Court Filing: Florida v. Activelight, Activision, Etc.

December 29, 2014 by Dave Haynes

This involves a time investment, but if your company has been wrestling in some way with patent infringement disputes – as a vendor or end-user – the suit filed last Monday in Florida is worth a read.

The allegations are fascinating – suggesting many years of raising money and seeking licensing for technology that didn’t exist, and deals that never were.

Filing # 21850642






ACTIVELIGHT, INC. f/k/a ACTIVISION TV, INC., a Delaware corporation,

DAVID GOTHARD, an individual,

AD MEDIA DISPLAYS, INC., a Wyoming corporation,

ACTIVISION DISPLAYS, INC., a Nevada corporation,

LOCKE CONSULTING GROUP, INC., a Nevada corporation,

CONNECT HDTV, INC., a Florida corporation,

ADCO FINANCIAL CORP., a Nevada corporation,

ACTIVELIGHT TV, LLC, a Florida limited liability company,

and DENICE HETKOWSKI, an individual.

It is 85 pages, so pour a drink first, and settle in.

The most relevant passage to the digital signage industry:


A. The AMD Scheme

1. GOTHARD Obtains Intellectual Property

20. Shortly before incorporating AMD, GOTHARD filed a utility patent application (09/132,456) on August 11, 1998 with the United States Patent and Trademark Office entitled “Remote Control Electronic Display System.”

While this application was later abandoned, it is the parent application for the following patents used by the Defendants to entice and defraud investors:

a. U.S. Patent number 6,215,411, entitled “Remote Control Electronic Display System” (patent application filed February 8, 2000; patent awarded April 10, 2001) (hereafter the “’411 Patent”).

b. U.S. Patent number 6,384,736, entitled “Remote Control Electronic Display System” (patent application filed April 21, 1999; patent awarded May 7, 2002) (hereafter the “’736 Patent”).

c. U.S. Patent number 7,369,058 entitled “Remote Control Electronic Display System” (patent application filed June 21, 2004; patent awarded May 6, 2008) (hereafter the “’058 Patent”).

d. U.S. Patent number 8,330,613 entitled “Remote Control Electronic Display System” (patent application filed May 6, 2008; patent awarded December 11, 2012) (hereafter the “’613 Patent”).

21. The ’411 Patent, the ’736 Patent, the ’058 Patent, and the ’613 Patent are hereafter referred to as the “Remote Control Electronic Display System Patents.”

22. The Remote Control Electronic Display System Patents relate to common, ubiquitous business practices described by agents of the Defendants as “generally relate[d] to remote control digital signage technology.”

Defendants have used these patents to demand the payment of monies from businesses across industries, from restaurants, theaters, banks, hotels, even a motorcycle manufacturer.

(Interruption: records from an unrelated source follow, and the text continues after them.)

First-principles data

TASK on r2SCAN+rVV10 geometries gives 2H-WSe2 (P63/mmc) with 6.25% of the Se atoms replaced by N (2.0×10²¹ cm⁻³) (bulk layered compound, periodic impurities in the neutral charge state, lattice vectors from r2SCAN+rVV10 before doping, SOC off) (remark: not checked against measurements; its carriers are neither clearly free nor bound) an energy of the conduction valley at 0.25 of the way from K to H relative to the band edge (undoped host) of 0.097 eV, a change on doping in the energy of the conduction valley at 0.25 of the way from K to H relative to the band edge of -0.301 eV and a depth of the valence valley at K below the valence band edge (undoped host) of 0.222 eV.
r2SCAN+rVV10 gives Si(OEt)4 adsorbed on bare monoclinic HfO2(-111) (coverage 0.76 per nm², intact) a deformation energy of the substrate of 0.61 eV, a deformation energy of the adsorbate of 2.75 eV, an adsorbate-surface interaction energy E_int at the adsorbed geometry of -6.72 eV and a non-local van der Waals contribution to the adsorption energy of -0.95 eV.
HSE06 on r2SCAN+rVV10 geometries predicts that 4-layer MoS2 with AbA CaC AbA BaB stacking (stacking written from the bottom layer up, anion sites capitalized) (remark: not checked against measurements) has a Γ-point valence band edge referenced to the upper vacuum level of -5.801 eV, a layer-resolved VBM weight (layer 1, numbered bottom to top) of 10 %, a layer-resolved VBM weight (layer 2, numbered bottom to top) of 37 %, a layer-resolved VBM weight (layer 3, numbered bottom to top) of 42 %, a layer-resolved VBM weight (layer 4, numbered bottom to top) of 11 % and a vacuum-aligned CBM at K (top-side vacuum reference) of -4.269 eV.
ωB97M-V/SMD//B3LYP-D4 predicts that Si–N bond rupture upon H3PO4 attack on the silicon nitride model compound Si(OH)3-NH2 in aqueous media (2 extra explicit H2O, [etchant] = 1 M, associative pathway) (remark: this method missed its lab check; ωB97M-V's Si-N barriers are far below those from measured etch rates) has a gas-phase electronic energy term in the Gibbs free energy barrier ΔG‡ at 25 °C of 62.7 kJ mol⁻¹, a contribution of implicit solvation to the free energy of activation at 25 °C of -22.7 kJ mol⁻¹, a contribution of the zero-point energy change to the free energy of activation at 25 °C of -9.6 kJ mol⁻¹, a thermal enthalpy term ΔH‡_therm of the Gibbs energy of activation at 25 °C of 0.9 kJ mol⁻¹ and a ΔG‡ − ΔH‡ at 25 °C (entropic term, −TΔS‡) of -2.1 kJ mol⁻¹.
r2SCAN with HSE06 band edges predicts that interstitial W in hexagonal La2O3 (space group P-3m1) (remark: a lower state may be missing; a further charge may be stable) has a q_max (stable charge states) of 6 e and a lowest stable defect charge state of 0.00 e.
rev-vdW-DF2 predicts that thiophene adsorbed on bare NiSi(010), in the setting Pnma, whose b is the shortest axis (intact molecule, surface coverage 0.89 nm^-2) (remark: may include a relaxation of the slab itself; the thin slab distorts; the surface is metastable, as it has a lower form) has a length of the shortest adsorbate-to-surface C-Si bond of 1.95 angstrom.
scalar-relativistic MP2 gives an isolated pair of neutral Cu and Ge atoms (lowest electronic state found, classical scattering by the repulsive part of the potential, by centre-of-mass energy) (remark: not checked against measurements) a momentum transfer cross-section σ_mt at a collision energy of 100 eV of 3.56 Å², a momentum transfer cross-section σ_mt at a collision energy of 300 eV of 2.30 Å² and a momentum transfer cross-section σ_mt at a collision energy of 1000 eV of 1.25 Å².
r2SCAN+rVV10 gives (La, Al) co-substituted perovskite SrTiO3 (1 La on Sr sites and 1 Al on Ti sites per 4 formula units) (lowest arrangement found, (111) film at -2% biaxial strain, space group P1, pseudocubic axes a ≤ b ≤ c) (remark: not checked against measurements; for one orientation of the dopants; omits the quantum motion that keeps real SrTiO3 non-polar; includes local shifts around the defects) an average polar displacement of Ti along a of 0.004 angstrom, a mean polar off-centring of titanium along the b axis of 0.003 angstrom and a mean Ti polar displacement ⟨u_c⟩ of 0.006 angstrom.
r²SCAN predicts that Sn on the Si site at the (011) twin boundary in C54 TiSi2 (most stable site, one solute atom per 1.13 nm², with a the shortest axis and c the longest) has a d_min(Sn-Si) at the Sn solute of 2.66 angstrom, a d_min(Sn-Ti) at the Sn solute of 2.67 angstrom, a QTAIM charge of the Sn solute of -0.35 e and a Voronoi atomic volume of segregated Sn of 15.9 Å3.
PBEsol predicts that interstitial O at the coincidence interface of Si-terminated CoSi2(111) with β-Si3N4(0001) (0.49 nm² of interface per solute atom, surface cell ratio 4:1, relative rotation 0°, residual Si3N4 strain -1.2% / -1.2%) (remark: not checked against measurements; an idealized interface, with no sites tried inside the Si3N4) has a most negative segregation energy from an interstitial site in bulk CoSi2 (negative if segregation is favoured) of -2.15 eV.
CCSD(T)//PBE0-D3(BJ) gives the gas-phase reaction GeMe3(SiMe3) → GeMe3 + SiMe3 a bond dissociation energy at 298 K (as an enthalpy) of 318.9 kJ mol⁻¹.
ωB97M-V//ωB97X-D3(BJ) predicts that the reaction AsH2(CF3)(g) + e⁻ → AsH2⁻(g) + CF3(g) (remark: not checked against measurements) has a thermodynamic threshold energy at 0 K of 1.57 eV.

In one demand letter to a restaurant, agents of the Defendants described the restaurant’s infringement of the Remote Control Electronic Display System Patents as follows:

Activision has learned that [you] … are infringing one or more claims of the Activision Patents by using remotely controlled digital signage products and services that practice the patented solution (the “Accused Instrumentalities”). The Accused Instrumentalities include but are not limited to [your] digital display network digital signs. The Accused Instrumentalities infringe at least claim 1 of the ‘058 Patent by virtue of a combination of features. In particular, for example, the Accused Instrumentalities consist of multiple components which together comprise a display system covered generally by the Activision Patents and specifically, the ‘058 Patent.

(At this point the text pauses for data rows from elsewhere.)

First-principles data

Fe2Al [P-3m1], (0001) surface, 5.1 Å film by r²SCAN -> density of states within about 0.2 eV of the Fermi level 0.334 states/eV per atom, spin polarisation near the Fermi level -21.25 %, largest spin moment on one atom 2.728 μB, orbital moment of the most magnetic element 0.045 μB
ZrAgAl [Cmcm], (010) surface, 8.0 Å film by HSE06 (remark: doubtful: it includes the strain energy of another functional's geometry) -> surface energy 1.4 J/m²
NiCdPd10 [C2/m] by AM05 -> density of states within about 0.4 eV of the Fermi level 1.471 states/eV per atom, spin polarisation near the Fermi level -24.65 %, largest spin moment on one atom 0.939 μB
Y2ScAu2 [P4/mbm] by PBEsol -> volume 23 Å³ per atom
In2Sc3Mg [P4/mmm], (110) surface plane, 5.0-Å-thick slab by r²SCAN+rVV10 -> surface energy 1.3 J/m²
Ag8Ti [I4/mmm] by PBEsol -> formation energy 0.1 eV per atom
Fe3RuTi4 [P4/mmm] by SevenNet-0 (machine-learned potential) -> volume 13 Å³ per atom
Ga-III [I4/mmm], (110) surface plane, 14.0-Å-thick slab by PBEsol+D3 -> calculated band gap 0.0 eV; vs experimental value: bulk Ga (Cmce): band gap 0 eV (a metal, no gap)
Cu2SiS3 [Cmc21], (100) surface plane, 10.8-Å-thick slab by HSE06 -> electron affinity 3.1 eV
V2Sr3O8 [C2] by rMS-RPBEl -> calculated band gap 4.0 eV; vs experimental value: V2Sr3O8 (R-3m): band gap 3.45 eV (powder, 295 K, UV-visible diffuse reflectance)
La4PS3 [I4/mmm] by HSE06 -> bulk modulus 85 GPa
Sc4FeCu3 [Pmmm] by N12 -> density of states within about 0.4 eV of the Fermi level 0.812 states/eV per atom
MnTlLi2Br6 [P-1], (100) surface plane, 10.4-Å-thick slab by LDA (remark: doubtful: the cells may differ in a second way, such as a distortion that only some of them made, so their differences needn't come from the stated change) -> ionization energy 6.2 eV
ScNaP2S6 [Fdd2], Ge_P, 12.5% Ge doping by PBEsol -> calculated widest gap near the Fermi level 2.200 eV, calculated gap between filled and empty levels 0.093 eV
SnHgCu2S2Te2 [C2], neutral Cu_i, 32 atoms per supercell by PBEsol -> density of states within about 0.4 eV of the Fermi level 0.186 states/eV per atom
LaBaNO [R3m] by HSE06 -> formation energy -1.9 eV per atom
W2VSi6 [I4/mmm], Nb_V, 1 out of 4 by r²SCAN+rVV10 -> substitution energy 0.1 eV
VNb2S6 [Cm] by PBEsol (remark: doubtful: it includes the strain energy of another functional's geometry) -> energy of mixing from NbS2 and VS2 in the R3m structure 18.33 meV/atom
Sn3Ag5Pd4 [P3m1], Li_Ag (site 2 of 5), 1 out of 20 by HSE06 -> density of states within about 0.4 eV of the Fermi level 0.287 states/eV per atom
Pt3CaP [Pm], neutral V_Ca, 30 atoms per supercell by r²SCAN -> density of states within about 0.4 eV of the Fermi level 0.394 states/eV per atom
Pt4TiSe5Te5 [P3m1], neutral V_Te (site 3 of 5), relative to the pure elements, supercell of 45 atoms by SevenNet-l3i5 (machine-learned potential) (remark: doubtful: it includes the strain energy of another functional's geometry) -> formation energy 0.8 eV
Ga3Sr2 [Cmcm], (001) surface plane, 10.8-Å-thick slab by PBEsol -> surface energy 0.9 J/m²
Ba2AgO4 [I4/mmm], (001) surface, 12.9 Å film by HSE06 (remark: doubtful: it includes the strain energy of another functional's geometry) -> surface energy 0.4 J/m²
Nb4TaZrN6 [P3m1], neutral V_Nb (site 2 of 4), relative to the pure elements, supercell of 48 atoms by HSE06 (remark: doubtful: it includes the strain energy of another functional's geometry) -> formation energy 2.9 eV
ZnBa2Se3 [Pnma] by HSE06 -> calculated widest gap near the Fermi level 2.658 eV, calculated gap between filled and empty levels 2.658 eV
Pd2CoFe [I4/mmm], neutral V_Pd, relative to the pure elements, supercell of 32 atoms by MACE-MPA-0 (machine-learned potential) -> formation energy 1.9 eV
CuRh2Sr3 [R-3c], neutral V_Rh, relative to the pure elements, supercell of 24 atoms by MS-B86bl (remark: doubtful: it includes the strain energy of another functional's geometry) -> formation energy 0.4 eV
UK2O4 [I4/mmm], (001) surface plane, 13.2-Å-thick slab by PBEsol -> electron affinity 2.0 eV
CuAg5 [Cm], (010) surface plane, 5.6-Å-thick slab by r²SCAN (remark: doubtful) -> density of states within about 0.2 eV of the Fermi level 0.344 states/eV per atom
AuNi4Tb [F-43m], neutral Ni_Au, 24 atoms per supercell by HSE06 -> density of states within about 0.4 eV of the Fermi level 0.344 states/eV per atom, spin polarisation near the Fermi level -47.49 %, net spin moment of the cell 31.35 μB, largest spin moment on one atom 5.903 μB
Cr3Si-type SnMo3, As_Sn, 25% As doping by WC -> density of states within about 0.4 eV of the Fermi level 0.562 states/eV per atom
Pd3VTi5 [Fmm2] by PBEsol -> volume 15 Å³ per atom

In particular, the Accused Instrumentalities consist of generally flat display panels with an outer housing. Further, the Accused Instrumentalities are operated and controlled by a computer running software which controls the content and scheduling of the images via Content Manager software. The computer also runs the Content Player software which displays the images on the Accused Instrumentalities display. Together, these components comprise the patented Remote Control Electronic Display System found in at least claim 1 of the ‘058 Patent. (emphasis added).

23. While the Remote Control Electronic Display System Patents are presumed to be valid under federal patent law, and the validity of these patents is not in question in this proceeding, there is evidence to suggest that GOTHARD based these patents on widely available products in existence before GOTHARD applied for the patents (and as observed by GOTHARD at technology trade shows), and that GOTHARD did not disclose relevant prior art to the patent examiner when he prosecuted the ‘411, ‘736, and ‘058 Patents.

The attorney-general’s office is seeking a trial jury.